In Raytheon Techs. Corp. v. General Electric Co., 20-1755 (Fed. Cir. Apr. 16, 2021) (precedential), the Federal Circuit issued a rare reversal of a PTAB final determination of obviousness because the principal reference used in the obviousness combination was not “self-enabled,” and no other record evidence cured that defect.
Raytheon owns U.S. Patent No. 9,695,751. The ’751 patent is directed to a multi-stage, geared, gas turbine aircraft engine. The independent claims include traditional features of gas-turbine engines like a fan, a compressor section, a combustor, and a fan-driven turbine section. The claims also include a “speed change system,” which refers to internal gearing between the turbine section and fan section. General Electric (“GE”) petitioned for inter partes review of the ’751 patent.
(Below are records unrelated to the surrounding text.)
Calculated properties

SevenNet-0+D3(BJ) (machine-learned potential) predicts that Bi₈Te₃ in #166 (-3% uniaxial strain along [0001], other dimensions held) has an energy relative to the unstrained cell of 4.903 meV/atom and a uniaxial stress, positive in tension of -1.632 GPa.

TM gives Mo₄W₅ in #12 (-3% biaxial strain in the (001) plane, other dimensions held) a density of states within about 0.2 eV of the Fermi level of 0.496 states/eV per atom.

HSE06 hybrid DFT predicts that MgZn5Se2Te4 in P3m1 (-1.2% biaxial strain in the (0001) plane) has a computed band gap of 1.62 eV.

DFT-LDA gives UNTe in #129 (remark: doubtful: it relaxed to a cell whose proportions differ from the given one's by over 8%) a density of states within about 0.2 eV of the Fermi level of 1.575 states/eV per atom, a spin polarisation near the Fermi level of 84.66 % and a largest spin moment on one atom of 0.828 μB.

r2SCAN meta-GGA gives VAu in P4/mmm (+3% uniaxial strain along [001]) (remark: doubtful) a density of states within about 0.2 eV of the Fermi level of 1.107 states/eV per atom and a uniaxial stress, positive in tension of 2.996 GPa.

HSE06 hybrid DFT predicts that Rb₂I₃BrF₂ in #25 has a computed band gap of 2.18 eV.

MS0 gives Ga4B3As7 in R3 (remark: doubtful: it includes the strain energy of another functional's geometry) a formation energy of -0.15 eV per atom.

r2SCAN meta-GGA gives HgZn4Te5 in R3m (+2% uniaxial strain along [0001]) a volume of 30.2 Å³ per atom.

DFT (PBEsol) predicts that ZrMnGe in #139 (+2.25% uniaxial strain along [001], other dimensions held) has a net magnetic moment of 0.61 μB per atom.

PET-OMat-S (machine-learned potential) gives Ti₂CrIr₂NiGa₂ in #115 a shear modulus (Hill average) of 59.35 GPa, a Young's modulus (Hill average) of 161.2 GPa, an elastic constant C11 of 303.6 GPa, an elastic constant C12 of 88.70 GPa, an elastic constant C13 of 173.3 GPa and an elastic constant C33 of 230.0 GPa.

HSE06+BSE gives H₂Ca₂O₃ in #164 (+0.8% uniaxial strain along [11-20]) a reflectance at 589 nm of 8.765 % and a refractive index at 589 nm of 1.841.

DFT (PBEsol) gives HgGeH₆ in #225 a formation energy of 0.33 eV per atom.

HSE06+D3(BJ) predicts that TiVSn2S8 in P-3m1 (remark: doubtful) has a computed band gap of 0.44 eV.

The “key distinguishing feature” of the ’751 patent claims, according to the court, was the recitation of a “power density” range for the engine that the patent describes as being “much higher than in the prior art.” GE’s primary reference in the IPR was a 1987 NASA technical memorandum (“Knip”). That reference envisioned superior performance characteristics for a future “advanced [turbofan] engine” that would incorporate “all composite materials.” According to the court, those advanced materials “allowed the author of Knip to assume aggressive performance parameters for an ‘advanced engine,’ including then-unachievable pressure ratios and turbine temperatures.” On the record developed before the PTAB, such an all-composite engine was unattainable as of the ’751 patent’s invention date.
GE did not dispute that Knip relied on revolutionary materials that were unavailable as of the invention date to support the disclosed aggressive performance parameters. Nor did GE argue that a skilled artisan could have achieved those aggressive performance parameters by some other means. Rather, GE argued that the issue of whether Knip enabled its advanced engine was “irrelevant” to the question of whether a skilled artisan “reviewing Knip could make the ’751 Patent’s engine (using any already available materials) without undue experimentation.”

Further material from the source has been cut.